This script downloads the RealNest dataset - the nested fields of the various Parquet and JSON datasets.
If a table has more rows than requested, only the last n
rows are downloaded to get the latest data available. Hence,
each run of the script might download different data.
- Python >= 3.9
- Large enough disk space to store the downloaded data. Please note that the dataset is downloaded in parallel, and the downloaded data size can be much larger than the compressed size of the dataset.
Install the Python dependencies using the following command:
pip3 install -r requirements.txt
This script requires Map type inference functionality of DuckDB JSON reader, which is scheduled to be released in DuckDB v1.1.0. Until then, one can do the following to install DuckDB v0.10.2 with the required feature from the source:
- Follow DuckDB Build Prerequisites page to install the required DuckDB build dependencies.
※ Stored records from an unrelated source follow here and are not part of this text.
Si 6.706 4.251 22.996
Si 10.354 5.475 22.998
Si 1.837 6.688 22.998
Si 5.499 7.908 22.984
Si 9.123 9.122 22.983
Si 0.613 10.344 22.994
Si 3.7 1.187 24.303
Si 7.301 2.407 24.331
Si 4.888 9.733 24.335
Si 8.527 10.944 24.348
Si 10.964 3.649 24.359
Si 2.446 4.859 24.355
Si 6.097 6.078 24.356
Si 9.741 7.298 24.354
Si 1.223 8.517 24.353
Si 0.007 12.168 24.353
Si 1.86 0.59 25.682
Si 5.489 1.806 25.702
Si 9.136 3.018 25.7
Si 0.619 4.256 25.716
Si 4.27 5.466 25.713
Si 7.921 6.684 25.716
Si 11.571 7.908 25.715
Si 3.057 9.129 25.7
Si 6.704 10.336 25.71
Si 10.354 11.556 25.713
Si 9.747 1.206 27.076
Si 1.243 2.422 27.055
Si 4.88 3.636 27.068
Si 8.524 4.848 27.067
Si 0.007 6.082 27.077
Si 3.658 7.299 27.064
Si 7.31 8.511 27.075
Si 10.96 9.732 27.077
Si 2.447 10.95 27.064
Si 6.095 12.161 27.071
Si 7.917 0.599 28.435
Si 11.588 1.815 28.423
Si 3.056 3.035 28.431
Si 6.703 4.243 28.435
Si 10.353 5.462 28.43
Si 1.835 6.696 28.434
Si 5.481 7.899 28.429
Si 9.133 9.123 28.438
Si 0.621 10.347 28.427
Si 4.268 11.558 28.431
Si 3.658 1.21 29.795
Si 7.307 2.419 29.804
Si 10.973 3.639 29.792
Si 2.448 4.867 29.792
Si 6.085 6.072 29.792
Si 9.734 7.29 29.792
Si 1.225 8.526 29.793
Si 4.873 9.727 29.786
Si 8.525 10.952 29.801
Si 0.02 12.17 29.794
Si 11.566 7.911 31.142
Si 10.362 11.567 31.147
Si 1.843 0.601 31.169
Si 5.473 1.821 31.167
Si 9.142 3.029 31.153
Si 0.628 4.249 31.153
Si 4.266 5.472 31.168
Si 7.904 6.687 31.156
Si 3.054 9.128 31.157
Si 6.689 10.342 31.153
Si 9.772 1.215 32.52
Si 1.241 2.431 32.533
Si 4.851 3.642 32.539
Si 8.493 4.848 32.504
Si 0.011 6.086 32.487
Si 3.672 7.312 32.522
Si 7.282 8.516 32.514
Si 10.959 9.74 32.498
Si 2.476 10.953 32.531
Si 6.061 12.159 32.518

- Clone the patched DuckDB repository:
git clone -b v0.10.2-with-json-map --single-branch https://github.com/ZiyaZa/duckdb.git
- If using a Python virtual environment, make sure it is activated.
- Execute the following command in the root folder of the DuckDB repository to build and install the DuckDB python
package:
EXTENSION_STATIC_BUILD=1 GEN=ninja BUILD_PYTHON=1 OVERRIDE_GIT_DESCRIBE=v0.10.2 ENABLE_EXTENSION_AUTOLOADING=1 ENABLE_EXTENSION_AUTOINSTALL=1 make
Look at the comments in the config.py file to see the available configuration options and modify them as needed. The options can be overridden by setting the corresponding environment variables.
Run the download.py script to download the RealNest dataset:
python3 download.py